EXERCISE DETAILS: When you reach the line that contains "strained by -1.2%" in the data below, start reproducing lines exactly, and stop after the line that contains "band gap Eg".

(Items from a data source)
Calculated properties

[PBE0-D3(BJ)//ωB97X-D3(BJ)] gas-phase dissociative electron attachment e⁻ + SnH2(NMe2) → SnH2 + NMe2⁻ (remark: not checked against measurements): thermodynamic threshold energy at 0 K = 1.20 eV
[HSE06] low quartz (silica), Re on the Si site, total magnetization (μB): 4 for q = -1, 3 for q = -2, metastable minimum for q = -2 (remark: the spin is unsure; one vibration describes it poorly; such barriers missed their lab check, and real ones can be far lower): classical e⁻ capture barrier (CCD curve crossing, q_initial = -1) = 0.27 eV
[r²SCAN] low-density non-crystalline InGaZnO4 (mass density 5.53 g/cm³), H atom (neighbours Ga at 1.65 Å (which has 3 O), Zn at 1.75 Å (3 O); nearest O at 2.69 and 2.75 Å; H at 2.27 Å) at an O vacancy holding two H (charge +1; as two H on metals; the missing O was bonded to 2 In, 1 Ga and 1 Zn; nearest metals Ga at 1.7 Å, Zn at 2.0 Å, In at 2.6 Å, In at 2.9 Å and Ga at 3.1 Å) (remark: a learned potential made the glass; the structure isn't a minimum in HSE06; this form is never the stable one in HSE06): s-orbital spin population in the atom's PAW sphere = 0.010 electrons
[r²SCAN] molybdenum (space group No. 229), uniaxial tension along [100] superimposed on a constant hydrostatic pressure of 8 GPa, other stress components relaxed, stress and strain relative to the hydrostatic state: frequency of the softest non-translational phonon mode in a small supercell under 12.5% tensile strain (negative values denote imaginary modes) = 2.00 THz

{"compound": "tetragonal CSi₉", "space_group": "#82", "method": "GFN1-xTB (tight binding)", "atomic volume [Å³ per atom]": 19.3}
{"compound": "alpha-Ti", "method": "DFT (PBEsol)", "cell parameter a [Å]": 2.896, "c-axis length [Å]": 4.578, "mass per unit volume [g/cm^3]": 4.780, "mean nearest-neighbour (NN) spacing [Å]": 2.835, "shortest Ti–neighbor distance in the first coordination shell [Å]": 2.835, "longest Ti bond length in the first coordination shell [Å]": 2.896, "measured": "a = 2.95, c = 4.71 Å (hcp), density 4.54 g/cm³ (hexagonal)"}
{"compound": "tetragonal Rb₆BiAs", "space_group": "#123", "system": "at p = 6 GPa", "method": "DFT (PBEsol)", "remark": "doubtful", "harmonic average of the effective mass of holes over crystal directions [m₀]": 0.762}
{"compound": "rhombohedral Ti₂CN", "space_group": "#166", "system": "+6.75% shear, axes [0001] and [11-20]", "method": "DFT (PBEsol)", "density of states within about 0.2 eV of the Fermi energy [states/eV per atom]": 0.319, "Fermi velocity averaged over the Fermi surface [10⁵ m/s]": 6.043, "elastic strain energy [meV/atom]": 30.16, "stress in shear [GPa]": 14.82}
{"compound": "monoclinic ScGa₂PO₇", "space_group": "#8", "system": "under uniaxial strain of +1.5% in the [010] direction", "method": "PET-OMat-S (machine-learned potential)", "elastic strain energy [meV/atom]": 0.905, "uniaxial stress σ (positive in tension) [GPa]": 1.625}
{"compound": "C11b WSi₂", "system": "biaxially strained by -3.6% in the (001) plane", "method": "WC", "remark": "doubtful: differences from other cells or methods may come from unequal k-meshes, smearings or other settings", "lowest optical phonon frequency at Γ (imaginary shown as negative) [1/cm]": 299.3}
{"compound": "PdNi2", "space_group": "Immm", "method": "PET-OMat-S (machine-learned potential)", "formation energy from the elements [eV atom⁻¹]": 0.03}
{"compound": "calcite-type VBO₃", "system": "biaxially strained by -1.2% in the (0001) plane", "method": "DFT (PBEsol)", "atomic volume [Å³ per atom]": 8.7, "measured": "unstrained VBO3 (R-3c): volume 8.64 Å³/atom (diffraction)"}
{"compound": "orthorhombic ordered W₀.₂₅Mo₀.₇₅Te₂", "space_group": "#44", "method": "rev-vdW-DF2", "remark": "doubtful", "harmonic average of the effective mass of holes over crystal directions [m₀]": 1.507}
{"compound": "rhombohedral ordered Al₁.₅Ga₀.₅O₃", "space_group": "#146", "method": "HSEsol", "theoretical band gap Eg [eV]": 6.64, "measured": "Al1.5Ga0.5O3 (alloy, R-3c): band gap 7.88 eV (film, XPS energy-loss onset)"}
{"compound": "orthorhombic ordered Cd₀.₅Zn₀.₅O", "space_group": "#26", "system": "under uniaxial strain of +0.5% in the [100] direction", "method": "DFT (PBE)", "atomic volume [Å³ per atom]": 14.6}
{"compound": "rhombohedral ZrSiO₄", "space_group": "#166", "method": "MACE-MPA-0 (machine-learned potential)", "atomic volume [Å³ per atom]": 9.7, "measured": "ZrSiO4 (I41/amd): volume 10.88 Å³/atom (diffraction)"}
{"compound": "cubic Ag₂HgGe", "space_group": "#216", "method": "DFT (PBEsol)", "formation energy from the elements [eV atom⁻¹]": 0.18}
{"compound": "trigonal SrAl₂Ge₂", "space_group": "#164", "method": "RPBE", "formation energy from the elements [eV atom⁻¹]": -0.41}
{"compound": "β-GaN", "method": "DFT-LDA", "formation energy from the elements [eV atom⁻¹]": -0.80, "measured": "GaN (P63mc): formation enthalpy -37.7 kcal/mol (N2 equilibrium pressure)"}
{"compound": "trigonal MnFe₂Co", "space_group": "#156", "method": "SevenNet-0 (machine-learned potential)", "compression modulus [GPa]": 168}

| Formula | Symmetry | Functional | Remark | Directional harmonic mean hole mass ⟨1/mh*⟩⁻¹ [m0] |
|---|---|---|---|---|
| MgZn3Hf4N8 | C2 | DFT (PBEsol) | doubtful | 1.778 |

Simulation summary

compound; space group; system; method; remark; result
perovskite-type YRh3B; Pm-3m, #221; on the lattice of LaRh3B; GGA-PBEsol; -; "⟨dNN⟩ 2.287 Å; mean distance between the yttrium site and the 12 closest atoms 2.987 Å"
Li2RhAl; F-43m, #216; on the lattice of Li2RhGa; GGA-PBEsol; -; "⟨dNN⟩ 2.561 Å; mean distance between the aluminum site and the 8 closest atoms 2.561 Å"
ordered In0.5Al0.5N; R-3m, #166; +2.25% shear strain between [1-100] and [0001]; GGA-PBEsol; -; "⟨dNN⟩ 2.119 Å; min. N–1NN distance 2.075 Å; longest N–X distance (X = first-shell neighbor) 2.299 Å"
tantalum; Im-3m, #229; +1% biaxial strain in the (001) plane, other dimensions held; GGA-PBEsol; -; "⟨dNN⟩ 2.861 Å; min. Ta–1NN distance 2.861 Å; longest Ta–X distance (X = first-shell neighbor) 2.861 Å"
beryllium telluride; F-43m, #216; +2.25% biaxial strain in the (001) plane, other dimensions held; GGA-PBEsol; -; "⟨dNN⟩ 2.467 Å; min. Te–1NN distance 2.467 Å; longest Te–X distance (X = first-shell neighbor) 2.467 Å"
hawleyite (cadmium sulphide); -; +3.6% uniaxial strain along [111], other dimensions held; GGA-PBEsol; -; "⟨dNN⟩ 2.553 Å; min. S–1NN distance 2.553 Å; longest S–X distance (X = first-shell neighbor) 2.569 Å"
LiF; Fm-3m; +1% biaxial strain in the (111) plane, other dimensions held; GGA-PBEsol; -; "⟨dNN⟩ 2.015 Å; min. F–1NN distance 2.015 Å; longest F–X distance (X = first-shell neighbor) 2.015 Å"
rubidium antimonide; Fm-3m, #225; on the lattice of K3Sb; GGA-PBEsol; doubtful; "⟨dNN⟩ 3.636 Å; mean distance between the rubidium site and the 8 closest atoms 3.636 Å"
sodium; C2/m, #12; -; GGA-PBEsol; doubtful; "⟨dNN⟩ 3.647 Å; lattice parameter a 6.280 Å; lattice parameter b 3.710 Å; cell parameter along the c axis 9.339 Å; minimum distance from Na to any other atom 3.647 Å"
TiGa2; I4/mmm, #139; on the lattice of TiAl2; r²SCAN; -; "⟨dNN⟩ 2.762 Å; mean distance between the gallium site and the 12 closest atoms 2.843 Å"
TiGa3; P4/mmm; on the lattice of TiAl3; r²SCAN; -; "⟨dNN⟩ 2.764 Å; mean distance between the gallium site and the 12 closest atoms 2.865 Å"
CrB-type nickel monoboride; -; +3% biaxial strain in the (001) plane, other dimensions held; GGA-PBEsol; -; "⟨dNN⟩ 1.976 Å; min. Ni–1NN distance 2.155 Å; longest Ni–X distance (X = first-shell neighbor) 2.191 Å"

TASK SOLUTION:
{"compound": "calcite-type VBO₃", "system": "biaxially strained by -1.2% in the (0001) plane", "method": "DFT (PBEsol)", "atomic volume [Å³ per atom]": 8.7, "measured": "unstrained VBO3 (R-3c): volume 8.64 Å³/atom (diffraction)"}
{"compound": "orthorhombic ordered W₀.₂₅Mo₀.₇₅Te₂", "space_group": "#44", "method": "rev-vdW-DF2", "remark": "doubtful", "harmonic average of the effective mass of holes over crystal directions [m₀]": 1.507}
{"compound": "rhombohedral ordered Al₁.₅Ga₀.₅O₃", "space_group": "#146", "method": "HSEsol", "theoretical band gap Eg [eV]": 6.64, "measured": "Al1.5Ga0.5O3 (alloy, R-3c): band gap 7.88 eV (film, XPS energy-loss onset)"}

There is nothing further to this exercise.